Given even an optimistic timetable for the arena project, including the legal challenge, Chris Hansen discussed publicly for the first time the possibility of waiting for NBA expansion.
Now that eight months of throat-clearing have concluded, it is finally reasonable to speak of candidates to eventually fill the pro basketball void left by the human voids Howard Schultz and Clay Bennett.
1. Sacramento. 2. Milwaukee. 3. Charlotte.
Oh. One more. Expansion.
The last suggestion was uttered by Chris Hansen. In a conversation with editors and writers at Crosscut.com Tuesday, the day after his basketball/hockey arena project was buoyed by approving votes from the city and county council, Hansen answered the question of which with a what.
“There’s not a lot of teams ready to relocate or up for sale,” Hansen said. “There are processes underway now in the NBA, including revenue sharing and a luxury tax that can make small markets viable.
“In a few years, the league may consider expansion.”
Up until now, Hansen has stuck to the conventional wisdom that the NBA, 10 months removed from a lockout, is highly unlikely to consider expanding from its current 30 teams to the always preferable 32 (four eight-team divisions, ease of scheduling, etc.). But since a settlement with the players union on a new collective bargaining agreement, NBA commissioner David Stern has been talking about the prospects of every team being able to at least break even in three years.
I think we’re going to have about 10 teams losing money this year (2011-12),” Stern told Sports Business Daily. “The number is going to go down next year. The year after, every team will have, I think, the opportunity to break even or make some money. We’re trending in the right direction.

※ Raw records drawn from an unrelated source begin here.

Computed values

Task: estimate the r2SCAN+U result for Sr3MnO5 (I4/mcm).
Answer: VB1–VB2 splitting in the spin channel of the VBM 0.05 eV

Q: What does r2SCAN+rVV10 give for Rb2UPu2S6 (C2/m)?
A: The VB1–VB2 splitting in the spin channel of the VBM is 0.00 eV.

Task: estimate the r²SCAN result for Li2ReF6 (P42/mnm).
Answer: VB1–VB2 splitting in the spin channel of the VBM 0.08 eV

Q: What does r2SCAN+U give for Al4Cr2O9 (P-3c1)?
A: The VB1–VB2 splitting in the spin channel of the VBM is 0.00 eV.

Task: estimate the r²SCAN result for Ba2CuSi2O7 (C2/c).
Answer: VB1–VB2 splitting in the spin channel of the VBM 0.00 eV

Q: What does r2SCAN+rVV10 give for La2USe5 (Pnma)?
A: The VB1–VB2 splitting in the spin channel of the VBM is 0.17 eV.

Task: estimate the r2SCAN+U result for Ba2CoF6 (P-1).
Answer: VB1–VB2 splitting in the spin channel of the VBM 0.09 eV and energy separation between the spin-up and spin-down valence-band maxima 0.00 eV

Q: What does r²SCAN give for BeCr2Se4 (Fd-3m)?
A: The VB1–VB2 splitting in the spin channel of the VBM is 0.00 eV.

Task: estimate the r2SCAN+U result for AcNiOsO6 (P312).
Answer: VB1–VB2 splitting in the spin channel of the VBM 0.73 eV

Task: estimate the r2SCAN+U result for SrNiCo2F8 (P2/m).
Answer: VB1–VB2 splitting in the spin channel of the VBM 0.00 eV

Q: What does r2SCAN+rVV10 give for TlMgPuBr6 (P-31c)?
A: The VB1–VB2 splitting in the spin channel of the VBM is 0.00 eV and the energy separation between the spin-up and spin-down valence-band maxima is 0.96 eV.

Q: What does r2SCAN+rVV10 give for K2NiVS4 (Fddd)?
A: The VB1–VB2 splitting in the spin channel of the VBM is 0.14 eV.

Q: What does r2SCAN+U give for BaFe(PO4)(OH) (P212121)?
A: The VB1–VB2 splitting in the spin channel of the VBM is 0.00 eV.

Q: What does r²SCAN give for Cu3WO6 (Pa-3)?
A: The VB1–VB2 splitting in the spin channel of the VBM is 0.00 eV.

Q: What does r²SCAN give for Sr2GaCmO5 (Fmmm)?
A: The VB1–VB2 splitting in the spin channel of the VBM is 0.10 eV.

Task: estimate the r²SCAN result for Ba2NpO3N (Immm).
Answer: VB1–VB2 splitting in the spin channel of the VBM 0.62 eV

First-principles data

Task: estimate the DFT (PBE) result for GaAlAsSb (space group No. 160).
Answer: bulk elastic modulus 52 GPa

Q: What does SevenNet-l3i5+D3(BJ) (machine-learned potential) give for HfZrSi$_{2}$N$_{4}$O$_{2}$ (space group No. 1)?
A: The bulk elastic modulus is 100 GPa.

Q: What does PET-MAD-S 1.6 (machine-learned potential) give for wurtzite zinc oxide (space group No. 186)?
A: The bulk elastic modulus is 148 GPa.
When ZnO (P63mc) is measured, the bulk modulus is 143 GPa (hexagonal, 293 K, polycrystal average from single-crystal data).

Task: estimate the r2SCAN meta-GGA result for fcc silver.
Answer: bulk elastic modulus 105 GPa
As measured, it has a bulk modulus of 103.8 GPa (300 K, adiabatic).

Q: What does DFT (PBE) give for half-Heusler TiNiSi?
A: The bulk elastic modulus is 157 GPa.

Q: What does PET-OMAD-S (machine-learned potential) give for ordered Ca$_{0.2}$Sr$_{0.8}$ (space group No. 166)?
A: The bulk elastic modulus is 13 GPa.

Task: estimate the PET-MAD-S 1.6 (machine-learned potential) result for iridium monosilicide (space group No. 198).
Answer: bulk elastic modulus 213 GPa

Q: What does PET-OMat-S (machine-learned potential) give for PtPdTi$_{2}$Ge$_{4}$ (space group No. 6)?
A: The bulk elastic modulus is 116 GPa.

Task: estimate the MACE-MPA-0 (machine-learned potential) result for Mn$_{2}$RuPtAs$_{2}$ (space group No. 31).
Answer: bulk elastic modulus 129 GPa

Q: What does PET-MAD-S 1.6 (machine-learned potential) give for NaInF4 (space group R-3m)?
A: The bulk elastic modulus is 69 GPa.

Task: estimate the DFT-LDA result for 2H graphite (carbon).
Answer: bulk elastic modulus 164 GPa
When C (P63/mmc) is measured, the bulk modulus is 33 GPa (graphite, 298 K).

Q: What does MACE-MPA-0 (machine-learned potential) give for CoAl$_{2}$ (space group No. 164)?
A: The bulk elastic modulus is 112 GPa.

Task: estimate the PET-OMat-S (machine-learned potential) result for Hf$_{2}$WPtSi$_{4}$ (space group No. 6).
Answer: bulk elastic modulus 159 GPa

Q: What does r2SCAN meta-GGA give for CuAl$_{3}$ (space group No. 221)?
A: The bulk elastic modulus is 106 GPa.

Q: What does revPBE give for 6H-silicon carbide?
A: The bulk elastic modulus is 210 GPa.
In the lab, it shows a bulk modulus of 226 GPa (6H polytype, single crystal, 300 K, single-crystal XRD in diamond anvil cell).

Task: estimate the PET-OMAD-S (machine-learned potential) result for Cu5AuSn2 (space group Amm2).
Answer: bulk elastic modulus 112 GPa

Calculated properties

HSE12s run on CaMgGe [P4/nmm], (001) facet, 14.6 Å thick finished: electron affinity = 1.71 eV
rVV10 run on Bi3SbS2Te4 [Pm], sheet, 2-layer (remark: doubtful) finished: electron affinity = 4.71 eV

“Our revenue sharing doesn’t click in fully until the year after next. But it does start to increase starting this year. We’re seeing a leveling of the playing field through the tax system, together with revenue sharing, where it’s going to be all about management and not about money.”
Stern’s claim can be dismissed as cheerleading rhetoric, but if it’s one of his occasional moments of truth-telling — and after all, the lockout was about making the league profitable — it was seen as a blow to Hansen’s ability to secure a team: Why would a team go to the manipulations and hassles of moving if it was making money?
But now that the timeline of of the arena project has become clearer, the notion of a financially healthier NBA being able to expand creeps onto the far horizon.
Eight months since the plan was announced, the amended memorandum of understanding that was signed Tuesday afternoon by the principals includes an environmental impact study that is expected to take a year. And the MOU is virtually guaranteed by the longshoreman’s union to be challenged in court. If the MOU is overturned because it fails to consider alternative sites besides SoDo, the project will be delayed.
If a King County Superior Court judge sides with the city, county and Hansen that alternative sites are fairly considered, and the SoDo site is adopted, the timetable for the construction project is probably a three-year minimum, putting the earliest opening at October, 2016 — or after Stern’s timetable for universal break-even.
All this is speculative, of course, but the virtue of expansion is not. There will be no hijacking of another fan base, which has been, since the day in July 2008 the Sonics left, the most odious consequence of bringing back the NBA — doing dirty unto others as dirty was done unto you.
Hansen reiterated Tuesday that he is not going to be predatory.
“We’re not going to go around saying, ‘Please sell us your team,’ “he said. “We’re not going to pry a team away.”
Besides, except in the fairly unusual case of a team put up for auction (see Dodgers and Rangers), the costs to break a lease for an existing team — as Bennett did in Seattle, where he got away cheap for $45 million — will likely be more than an expansion fee. And then there’s all the PR ugliness of high-seas piracy (see “Sonicsgate.”)
Expansion is not an easy solution, because for scheduling purposes, a second city needs to enter in tandem. And the owners have to agree to take a thinner slice of the NBA’s future shared revenues; hence, the one-time expansion fee.
But expansion is cleaner. Stern and the owners are evangelical about spreading the NBA word, and would dearly love to have one of Hansen’s partners, Steve Ballmer, as a lodge brother.
And waiting for expansion avoids having to trick up Grandma, a k a KeyArena, for another go-round as a temp home for a hijacked team while the arena is completed. That would allow the city to re-purpose the building for something other than sports, which is the only sensible solution once the Hansen arena makes it even more anemic for sports.
Expansion would also allow basketball fans in Sacramento, Milwaukee and Charlotte to sleep with both eyes closed. KnowwhutImsayin’, Sonics fans?